Consider last Monday’s emissions trading announcement, a major revamp of a key policy costing billions, involving external stakeholders, even NGOs. Not a word was breathed until mid-Monday morning when the rumours began circulating. We barely had time to tweet about it before a Rudd press conference was announced, followed by an endorsement from key environmental, social policy and business organisations. The stagecraft was impressive and all kept out of sight.

In contrast, the Budget process just seems to have been full of accidents. Staffers from the offices of Wayne Swan and Kevin Rudd must rue how they keep dropping key Budget documents while walking through the Press Gallery — albeit down the newspaper end, not at the TV or radio end.

The particularly twee culmination of this constant leaking was yesterday’s Mother’s Day announcement of parental leave by Swan, who responded to the invitation of Laurie Oakes (as last year, the only broadcast media journalist to get a scoop) to firstly wish his mother-in-law and wife a happy Mother’s Day, then announce the new initiative. The only thing missing was footage of Swan cradling an infant. It wasn’t a leak, but with news that good an actual announcement was compulsory.

It’s becoming more and more ritualistic: the newspapers get nearly all of the leaks (carefully apportioned so no one gets offside) and they’re carefully timed to dominate, or quickly splash and then sink into, the news cycle. Wayne Swan has plausible deniability: the public finds out there’ll be a major savings initiative in the Budget, the first wave of anger comes and goes from those affected, but the Government doesn’t have to answer any hard questions — or questions of any kind, for that matter. “I certainly can’t speculate on that,” Swan waves, as if affronted by the merest suggestion.

He might also be affronted if journalists pointed out that when they go into the Budget lock-up tomorrow they are expected — rightly — to take seriously the secrecy of the process and bureaucrats too are subject to very serious consequences if they give away the slightest hint about the content of the Budget, but ministers fail to treat it with the same seriousness.

Last year both Insiders and The 7.30 Report commented on the selective and highly self-interested leaking by the Government; yesterday Insiders again discussed it. Swan held a brief doorstop on Saturday morning in Canberra, where Seven’s Damien Smith smartly asked “after working so hard and for so long on this Budget, it must deeply disappoint you to see those lists of accurate Budget speculation in the paper, things that are meant to be kept secret until Budget night. Will you be asking the AFP to investigate these leaks?”

“Can’t we have a leak as well? Everyone else has had one. A little one,” Mike Carlton pleaded with the Treasurer this morning.

Some of this is professional envy, particularly from broadcast journalists. It’s not exactly a major revelation that this is a Government both skilled at and committed to media management — or, for that matter, that it is only going further down a path already travelled by its predecessor. But the incessant leaking wears away at the Government’s credibility. If it keeps trying to stage-manage everything, eventually not merely the Press Gallery, but voters will start to regard the whole thing as make-believe, a problem the Howard Government ended up with as well.

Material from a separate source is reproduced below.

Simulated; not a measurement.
{"formula": "C8H15N3O3S", "space_group": "P-1", "property": "orbital make-up of the electronic states", "method": {"name": "r²SCAN+rVV10, with Löwdin's projections of the states", "program": "our DFT code", "known_error": "In our tests on 61 crystals, our DFT code and VASP agreed within 0.05 eV on a centre and 1 point on a share nine times in ten, but another choice of orbitals often changes a share by 10 to 60% of itself, and typically moves a centre by 0.1 eV, or by 0.3 for an early metal's d and 0.7 for a metal's p."}, "notes": ["Our DFT code projects the states on free atoms' orbitals, made orthogonal by Löwdin's method, and our own script averages over energy, so counts and shares are approximate.", "A shell's centre is the mean energy of the middle 80% of its filled states, over all its element's atoms, and its marks are the means around their 10% and 90% points. Its count includes its share of the bonds, so a formally empty shell has one too.", "Energies are from the valence-band top, and states are counted down to −12 eV. A shell may have gaps between its marks, so its centre is a mean and needn't be a level. Weight in a distant band can pull a mark far out, and the centre too.", "The shares of the highest filled and the lowest empty state are means over any states that are degenerate with them. Those within 0.3 eV can differ, since a flatter band nearby can outweigh that state.", "The rest of the states lies in shells that aren't named, such as most elements' outer s, or in no orbital, as between the atoms.", "The remaining notes are on the crystal's structure and ground state.", "In a crystal of molecules, the gap in r²SCAN+rVV10 was typically 35 to 45% narrower than by G₀W₀ in our tests."], "caution": "Some of these results are doubtful; see the notes after them.", "values": {"filled_shells": {"C 2p": {"electrons_per_atom": 2.9, "centre_eV": -4.98, "lower_mark_eV": -8.8, "upper_mark_eV": -2.3}, "H 1s": {"electrons_per_atom": 0.7, "centre_eV": -5.51, "lower_mark_eV": -10.2, "upper_mark_eV": -2.6}, "O 2p": {"electrons_per_atom": 4.5, "centre_eV": -3.7, "lower_mark_eV": -8.9, "upper_mark_eV": -1.1}, "N 2p": {"electrons_per_atom": 3.1, "centre_eV": -6.91, "lower_mark_eV": -10.4, "upper_mark_eV": -1.9}, "S 3p": {"electrons_per_atom": 3.8, "centre_eV": -3.9, "lower_mark_eV": -7.9, "upper_mark_eV": -1.6}}, "shares_within_0.3_eV_of_the_valence_band_top_percent": {"C 2p": 51, "N 2p": 29, "S 3p": 11, "H 1s": 7, "O 2p": 1, "the rest": 1}, "shares_within_0.3_eV_of_the_conduction_band_bottom_percent": {"O 2p": 51, "N 2p": 36, "C 2p": 4, "H 1s": 2, "S 3p": 1, "the rest": 6}, "shares_of_the_highest_filled_state_percent": {"C 2p": 48, "N 2p": 34, "S 3p": 10, "H 1s": 6, "O 2p": 2, "the rest": 1}, "shares_of_the_lowest_empty_state_percent": {"O 2p": 52, "N 2p": 36, "H 1s": 3, "C 2p": 3, "the rest": 6}}, "structure": {"cell": {"a": 7.373, "b": 8.686, "c": 8.971, "alpha": 72.6, "beta": 85.48, "gamma": 76.1}, "sites": [["C", "2i", 0.0064, 0.0398, 0.2578], ["C", "2i", 0.0067, 0.821, 0.6734], ["C", "2i", 0.1096, 0.7967, 0.154], ["C", "2i", 0.1356, 0.0061, 0.7909], ["C", "2i", 0.1442, 0.3474, 0.4392], ["C", "2i", 0.1788, 0.2079, 0.363], ["C", "2i", 0.3207, 0.3844, 0.4835], ["C", "2i", 0.3384, 0.931, 0.7866], ["H", "2i", 0.09, 0.8431, 0.5653], ["H", "2i", 0.0612, 0.4588, 0.3587], ["H", "2i", 0.085, 0.7066, 0.7537], ["H", "2i", 0.0559, 0.3161, 0.5428], ["H", "2i", 0.1213, 0.6123, 0.0548], ["H", "2i", 0.1703, 0.1916, 0.8861], ["H", "2i", 0.2605, 0.2395, 0.255], ["H", "2i", 0.262, 0.0941, 0.4411], ["H", "2i", 0.336, 0.6224, 0.1165], ["H", "2i", 0.2875, 0.488, 0.5341], ["H", "2i", 0.3606, 0.8116, 0.7636], ["H", "2i", 0.4048, 0.9121, 0.8973], ["H", "2i", 0.409, 0.0119, 0.6955], ["H", "2i", 0.4108, 0.4169, 0.3819], ["H", "2i", 0.4019, 0.2781, 0.5703], ["O", "2i", 0.1579, 0.4316, 0.9367], ["O", "2i", 0.3943, 0.2479, 0.8899], ["O", "2i", 0.4214, 0.4996, 0.8571], ["N", "2i", 0.0752, 0.1414, 0.8492], ["N", "2i", 0.195, 0.6693, 0.104], ["N", "2i", 0.3249, 0.3939, 0.8944], ["S", "2i", 0.2209, 0.9102, 0.2302]], "relaxed_in": "r²SCAN+rVV10", "starting_structure": "a measured one from the Crystallography Open Database"}, "ground_state": {"method": "r²SCAN+rVV10", "program": "our DFT code", "energy_above_hull_meV_per_atom": 269, "magnetic_order": "none"}, "notes_on_the_results": {"notes": ["What a shell has below the lowest energy that is counted, as in the 2s bands of N, O and F, is left out, so its count can be short. That limit may run through a band here, so the marks and centres of H 1s and N 2p may depend on it.", "The remaining notes are on the crystal's structure and ground state.", "Its volume ends 8% smaller than in the measured structure from which it began. The calculation leaves out thermal and zero-point expansion."]}, "run_times": {"this_property": ["Our DFT code, r²SCAN+rVV10 single point with density of states (60 atoms, 36 k-points, 392-point k-mesh for the density of states): 2.6 min on 16 vCPUs (Intel Xeon)."]}}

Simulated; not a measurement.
{"formula": "LiAl(PO4)(OH)", "space_group": "P-1", "property": "relaxed structure and ground state", "method": {"name": "BLYP", "program": "dft", "in_general": "The crystal is relaxed with density functional theory in a plane-wave PAW code, using BLYP, a GGA functional, with spin. DFT starts from a learned potential's guess (PET-MAD or PET-OMat) where that lies near the starting structure, and from the starting structure too where the guess goes far. A few collinear magnetic orders are tried wherever a moment survives, and the relaxation keeps the starting symmetry unless such an order lowers it. All this is at 0 K, for perfectly ordered crystals, without zero-point energy, spin–orbit coupling, a Hubbard U or long-range dispersion forces."}, "structure": {"cell": {"a": 5.119, "b": 5.284, "c": 7.191, "alpha": 106.6, "beta": 109.3, "gamma": 97.82}, "sites": [["Li", "2i", 0.2486, 0.6074, 0.1809], ["Al", "1a", 0, 0, 0], ["Al", "1b", 0, 0, 0.5], ["H", "2i", 0.3367, 0.0661, 0.3441], ["P", "2i", 0.3269, 0.6433, 0.7666], ["O", "2i", 0.1287, 0.6789, 0.8931], ["O", "2i", 0.1375, 0.9559, 0.2741], ["O", "2i", 0.2643, 0.7967, 0.6093], ["O", "2i", 0.2979, 0.3352, 0.6589], ["O", "2i", 0.3538, 0.2455, 0.0791]], "relaxed_in": "BLYP", "starting_structure": "a measured one from the Crystallography Open Database", "before_relaxation": {"space_group": "P-1", "cell": {"a": 5.032, "b": 5.188, "c": 7.019, "alpha": 106.62, "beta": 109.27, "gamma": 97.9}, "sites": [["Li", "2i", 0.2506, 0.6102, 0.1899], ["Al", "1a", 0, 0, 0], ["Al", "1b", 0, 0, 0.5], ["H", "2i", 0.312, 0.054, 0.348], ["P", "2i", 0.3261, 0.6418, 0.7665], ["O", "2i", 0.1221, 0.6753, 0.8897], ["O", "2i", 0.1361, 0.9581, 0.2735], ["O", "2i", 0.2627, 0.7903, 0.6035], ["O", "2i", 0.3018, 0.3326, 0.6592], ["O", "2i", 0.3562, 0.24, 0.0743]]}}, "values": {"volume_Å3_per_atom": 9.45, "density_g_per_cm3": 2.85, "formation_energy_eV_per_atom": -2.402, "band_gap_eV": 5.72, "least_direct_gap_eV": 5.75, "magnetic_order": "none"}, "measured": ["Measured at an unlisted temperature: a = 5.032 Å, b = 5.188 Å, c = 7.019 Å, α = 106.62°, β = 109.27° and γ = 97.90° (Groat et al., American Mineralogist 75, 992, 1990; COD 9001290). The relaxed volume is 6.2% larger. In the measured cell, the relaxed fractional coordinates put every atom but H within 0.06 Å of its measured place, and every H within 0.15 Å. A measured place of H is often rough, above all where it was found with X-rays, which hardly see H and put it too near the atom that it is bonded to."], "notes_on_the_results": {"notes": ["Relaxed LiAl(PO₄)(OH): space group P-1, 18 atoms in the primitive cell, 9.45 Å³ per atom, 2.85 g/cm³", "Neighbours: Li has 5 O at 2.00 to 2.16 Å. Al1 and Al2 have 6 O at 1.88 to 1.96 Å [AlO₆ octahedron, angles 86 to 94°]. H has 1 O at 0.98 Å, and faces 1 O at 1.95 Å (O–H···O 160°). P has 4 O (3 at 1.55 and 1 at 1.57 Å). O1 has 1 P at 1.57 Å, 1 Al at 1.95 Å and 2 Li at 2.09 and 2.11 Å. O2 has 1 H at 0.98 Å, 2 Al at 1.94 and 1.96 Å and 1 Li at 2.00 Å. O3 has 1 P at 1.55 Å and 1 Al at 1.94 Å (P–O–Al 141°). O4 and O5 have 1 P at 1.55 Å, 1 Al at 1.88 to 1.93 Å and 1 Li at 2.06 to 2.16 Å. The shortest Li–Li distance is 2.77 Å, Li–Al 2.96 Å and Al–Al 3.60 Å.", "DFT ends in this structure both from the starting structure and from a learned potential's guess.", "Formation energy: −2.402 eV per atom, from bcc Li (space group Im-3m), fcc Al (space group Fm-3m), H₂ molecules, black P (space group Cmce; measured enthalpies usually start from red P or else from white P, which lies higher) and O₂ molecules.", "Magnetism: no moments survive from a start with parallel spins.", "Band gap (BLYP): 5.72 eV, indirect, from the zone-boundary point k = (0.5, 0, −0.5) to Γ. The least direct gap is 5.75 eV, at Γ. Here k is in the reciprocal axes of the conventional cell."]}, "run_times": {"this_calculation": ["BLYP single point, 2 runs (18 atoms, 72 k-points, spin-polarised): 15 to 18 s each on 4 vCPUs (AMD EPYC).", "BLYP single point (18 atoms, 270 k-points): 5 s on 16 vCPUs (AMD EPYC).", "BLYP relaxation, 2 runs (18 atoms): 6 s (45 k-points, 7 steps) and 8 s (72 k-points, 8 steps) on 16 vCPUs (Intel Xeon).", "BLYP single point with band energies (18 atoms, 72 k-points, bands at 185 k-points): 7 s on 16 vCPUs (AMD EPYC).", "BLYP single point with band energies, 2 runs (18 atoms, 72 k-points): 6 s (bands at 15 k-points) and 7 s (bands at 30 k-points) on 4 vCPUs (AMD EPYC).", "Together these used 10 vCPU-minutes."]}}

The Budget is in part a conspiracy between Governments and the press. Governments like to pretend they have control over what’s happening economically and can forecast what’s going to happen, so persist with that claim despite the general failure of governments and economists to predict the events of the last nine months. Budgets have been built up into the economic centrepiece of the year.

In fact, individual budgets have a limited impact, not merely because the economy is far bigger than the Government’s resources, but because even significant policy changes tend to have long-term, rather than short-term consequences. It is a series of budgets that have a significant economic impact, rather than one night’s worth of announcements.

For its part, the press is a willing co-conspirator, selling the Budget as a Major Event which the public must understand via its coverage, positioning governments as arbiters of our economic destiny to make for a simple narrative.

By constant leaking, the Government undermines the status of the Budget. Perhaps that’s a good thing. But barring major surprises, we know more about this Budget than we did about the stimulus packages released in October and February. Maybe it’s time we dropped the pretence about Budget night and had a less self-serving and stage-managed fiscal process.